I Salivate (Like A Pavlov Dog)

Every writer can get into bad habits, but just remember what your best English teachers (mine were Mrs. McGovern, Mr. Molleur, Miss Hallissy, Mr. Kealy, Ms. Hylen, and Professor Goldstein) told you: Think about what you write so that you’re not writing anything unnecessary.

Today a writer I work with sent me an article containing the phrase “almost Pavlovian.” The writer described responding in a certain way when the phone rang.

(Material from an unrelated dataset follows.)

[0.0, 2.8215, 5.909294]]}, "structure_after_relaxing_A": {"symbols": ["O", "O", "O", "O", "O", "O", "O", "O", "O", "O", "O", "O", "Ta", "Ta", "Ta", "Ta", "K", "Ag", "K", "Ag"], "cell": [[5.643, 0.0, 0.0], [0.0, 5.643, 0.0], [0.0, 0.0, 7.934415]], "positions": [[1.412624, 1.408872, 7.932573], [4.232985, 1.411479, 0.001089], [1.410015, 4.231521, 7.933325], [4.230376, 4.234128, 0.001841], [0.00142, 0.000384, 1.983604], [2.819032, 2.821219, 1.983604], [1.412624, 1.408872, 3.969049], [4.232985, 1.411479, 3.966118], [1.410015, 4.231521, 3.968297], [4.230376, 4.234128, 3.965366], [5.64158, -0.000384, 5.950811], [2.823968, 2.821781, 5.950811], [-0.0, -0.0, -0.0], [2.8215, 2.8215, -0.0], [-0.0, -0.0, 3.967207], [2.8215, 2.8215, 3.967207], [2.821121, 0.000383, 1.983604], [-0.000274, 2.82103, 1.983604], [2.821879, -0.000383, 5.950811], [0.000274, 2.82197, 5.950811]]}}, {"material": "SrZrO₃", "is_an_ordered_model_of_an_alloy": false, "strains_along_the_cell_vectors_in_the_plane_percent": [-2.91, -2.91], "principal_strains_in_the_plane_percent": [-2.91, -2.91], "strain_along_the_growth_percent": 2.93, "mean_bonds_A": {"Zr–O": 2.08}, "mean_B_O_B_angles_degrees": {"in the plane": 150.8, "across the plane": 175.5}, "electronic_permittivity_r2scan": 4.27, "share_of_exact_exchange": 0.234, "orbitals_of_the_edges_r2scan": {"valence": {"O 2p": 0.988, "Zr 4p": 0.011}, "conduction": {"O 2p": 0.037, "Zr 4d": 0.96}}, "gap_eV": {"r²SCAN": 4.294, "HSE06": 5.346, "dielectric-dependent hybrid": 5.942, "that hybrid with spin–orbit coupling": 5.897}, "structure_before_relaxing_A": {"symbols": ["O", "O", "O", "O", "O", "O", "O", "O", "O", "O", "O", "O", "Zr", "Zr", "Zr", "Zr", "Sr", "Sr", "Sr", "Sr"], "cell": [[5.643, 0.0, 0.0], [0.0, 5.643, 0.0], [0.0, 0.0, 8.366834]], "positions": [[1.269675, 1.551825, -0.209156], [4.091175, 1.269675, 0.209156], [1.551825, 4.373325, -0.209156], [4.373325, 4.091175, 0.209156], [0.28217, 0.0, 2.091708], [2.53933, 2.8215, 2.091708], [1.551825, 1.269675, 4.392573], [4.373325, 1.551825, 3.974261], [1.269675, 4.091175, 4.392573], [4.091175, 4.373325, 3.974261], [-0.28217, 0.0, 6.275125], [3.10367, 2.8215, 6.275125], [0.0, 0.0, 0.0], [2.8215, 2.8215, 0.0], [0.0, 0.0, 4.183417], [2.8215, 2.8215, 4.183417], [2.8215, 0.0, 2.091708], [0.0, 2.8215, 2.091708], [2.8215, 0.0, 6.275125], [0.0, 2.8215, 6.275125]]}, "structure_after_relaxing_A": {"symbols": ["O", "O", "O", "O", "O", "O", "O", "O", "O", "O", "O", "O", "Zr", "Zr", "Zr", "Zr", "Sr", "Sr", "Sr", "Sr"], "cell": [[5.643, 0.0, 0.0], [0.0, 5.643, 0.0], [0.0, -0.013541, 8.460577]], "positions": [[1.044748, 1.763244, 8.408936], [3.866248,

Let’s just call that Pavlovian, because the reader understands that you are not a dog whose stomach has been turned inside out for researchers to better view the flow of saliva. That you responded in a set way to a certain stimulus is Pavlovian.

Let's call her Growly.

Let’s call her Growly.

Ivan Pavlov’s experiments with doggies in the first decade of the 20th century involved conditioning the animals to associate the ringing of (dinner) bells with food. A bell would ring and food would be provided. Soon, tricky Pavlov got the dogs to start drooling just by ringing the bell. To check his work, he turned the dogs inside out, “Hellraiser” style.

The writer also wrote “veritable plethora.” In today’s economy, we no longer have the means to verify each plethora, so must rely on trust that the plethora in question is, in fact, one. Just write “plethora” or, if you don’t want to sound like a pretentious ass, “a lot.”

The Rolling Stones exercised restraint referencing the eminent Russian physiologist on this track from 1971’s “Sticky Fingers.”

“Yeah, when you call my name/I salivate like a Pavlov dog,” sings Mick Jagger, explaining the causal relationship between your addressing him and his drooling. He did not see the need to qualify as “almost Pavlovian” his response, even though there was no bell. You called, he salivated. Pavlovian.